GARFIELD PARK COMMUNITY COUNCIL

People purchase fresh produce at East Garfield Park's food market last summer. It was funded in part by a Kickstarter campaign.

Annette Britton is waging a turf war in her neighborhood of East Garfield Park. The 56-year-old entrepreneur has been behind several revitalization plans for a community in Chicago known more for violence than anything.

As Garfield Park Community Council’s public safety coordinator, Britton and local residents have focused on creating a safer environment on Kedzie Avenue and West Madison Street.

In the past year, almost 500 violent crimes were reported in East Garfield Park, according to the City of Chicago, along with about 1,700 drug arrests. The neighborhood was listed No. 3 in violent crimes in February and No. 2 in quality of life crimes such as prostitution, narcotics distribution and criminal damage, according to the Chicago Tribune.

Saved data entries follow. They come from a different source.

Crystal & Space group & System & Theory & Remark & Result \\
\hline
SmEr9Am2Pd2Sn7Ge2SiO42 & C2/m & temperature: 300 & ML-r²SCAN & - & κ$_{L}$ (avg., isotopically pure, 300 K, r2SCAN-BTE) 3.5 W/mK \\
melt-quenched amorphous Ti$_{0.8}$Sr$_{0.15}$Si$_{0.05}$O$_{1.85}$ & - & - & ML-r2SCAN+rVV10 & a learned potential made the glass & energy of formation ΔE$_{f}$ -3.33 eV per atom \\
Ag$_{4}$SrO$_{8}$ & C2/m & - & ML-r²SCAN & - & electron effective mass m* 2.01 m₀ \\
SrCa2SnTe4 & Cm & (31-1) surface & ML-r²SCAN & - & ionization energy 4.46 eV \\
ZnO/In0.1875Al0.375Ga0.4375N on Al0.9375Ga0.0625N(10−10) & - & - & ML-HSE06 with spin–orbit coupling & this method failed a lab check & conduction-band offset (In$_{0.1875}$Al$_{0.375}$Ga$_{0.4375}$N minus ZnO) 0.26 eV \\
Rb8Pt3Au2Se6 & Immm & - & ML-HSE06 & - & estimated bandgap energy 1.77 eV \\
Ti$_{2}$MgS$_{4}$ & Fd-3m & - & ML-r²SCAN & - & G-modulus 26.0 GPa \\
Si(110) covered by FeGe & - & - & ML-r2SCAN with HSE06 band edges & this method failed a lab check & n-type Schottky barrier height 0.45 eV \\
AgNbO$_{7}$Se$_{2}$ & Cmcm & neutral oxygen vacancy, oxygen-rich environment & ML-r2SCAN+rVV10 & - & defect formation enthalpy ΔH$_{f}$ 2.36 eV \\
VAgO$_{3}$ & Cm & cobalt dopant on a vanadium site & ML-HSE06 & further charges may be stable & (-1/0) acceptor level above the valence band 0.75 eV \\
melt-quenched amorphous Si$_{0.45}$Mg$_{0.34}$Al$_{0.21}$O$_{1.555}$ & - & - & ML-r²SCAN & a learned potential made the glass & per-atom formation energy -2.97 eV per atom \\
Ba$_{2}$RuC$_{18}$H$_{18}$Cl$_{6}$ & P1 & - & ML-r2SCAN+rVV10 & - & ΔE$_{f}$ -0.51 eV per atom \\
YScGaTe & Cmcm & - & ML-r²SCAN & - & bulk modulus B 70 GPa \\
TlKF$_{4}$ & P-42$_{1}$c & - & ML-r²SCAN & - & valence-band hole effective mass 8.3 m₀ \\
Cd in Co at 550 K & - & - & ML-r²SCAN & - & free energy of solute segregation to grain boundaries -0.68 eV \\
In0.625Al0.375As0.5P0.5/ZnS0.625Te0.375 on AlAs0.6875Sb0.3125(001) & - & - & ML-HSE06 with spin–orbit coupling & this method failed a lab check & valence-band offset (In$_{0.625}$Al$_{0.375}$As$_{0.5}$P$_{0.5}$ minus ZnS$_{0.625}$Te$_{0.375}$) 0.02 eV \\
FrRbH2Cl4 & I422 & - & ML-r2SCAN and r2SCAN+rVV10 & - & ion-clamped dielectric constant 2.47 \\
P-4m2 Si$_{3}$Ge(210) [diamond structure (310)]/Cmcm Sr$_{2}$Ta$_{2}$O$_{7}$(010) & - & - & ML-r2SCAN+rVV10 with HSE06 band edges & - & valence-band offset (Si$_{3}$Ge minus Sr$_{2}$Ta$_{2}$O$_{7}$) 3.83 eV \\
Th & Im-3m & Ba in dilute solid solution & ML-r²SCAN & - & solution enthalpy referenced to the pure solute element 1.43 eV \\
Mg$_{2}$BaTeSe$_{2}$ & C2/m & potassium dopant on a barium site, in the growth limit that most favours this defect & ML-r2SCAN+rVV10 with HSE06 band edges & further charges may be stable & defect formation energy at mid-gap -0.26 eV \\
F-43m BAs(111)B/Cmcm DyCl$_{3}$(010) junction & - & - & ML-r2SCAN+rVV10 & this method failed a lab check & work of interfacial separation 0.18 J/m2 \\
Ti$_{2}$Zr$_{2}$Y$_{3}$Si$_{2}$Sb$_{3}$ & P4/mmm & - & ML-r2SCAN, quasi-harmonic to first order & - & α$_{V}$/3 at 300 K (r2SCAN) 9.4 ppm/K \\
GaRhCoW & F-43m & - & ML-r²SCAN & - & free-carrier plasma frequency 2.84 eV \\
melt-quenched amorphous Ag$_{51}$S$_{49}$ & - & - & ML-r²SCAN & a learned potential made the glass & static dielectric constant 18.1 \\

While the neighborhood still retains one of the higher crime rates in Chicago, Mike Tomas, president of GPCC, said the growing number of non-violent arrests is a sign of revitalized interest in the community.

“People are reporting these societal crimes” like prostitution or public urination, he said. “People are coming back out to reclaim these spots.”

The revitalization campaign began almost 18 months ago through outdoor concerts in a vacant lot near the Green Line Kedzie Avenue Station. Last year, Kickstarter, a fundraiser created to host a fresh food market, raised more than $7,000 and established an attractive place for the community.

“Unless you have programming, you’ve just beautified the lots for drug dealers,” Britton said, adding that after the food market and concerts are over, the area becomes trashy again because there’s not enough healthy neighborhood activity there.

Tomas said the area of Kedzie and Madison is a commercial corridor that attracts a lot of people and can contribute to the crime rate by as much as 30 percent.

Even so, Britton is on a crusade to replace criminal activity with safe, amenable neighborhood activities.

“My job is not to stop crime,” Britton said. “My calculation is if I create positive programming, the negative stuff goes away – even if it is for two hours.”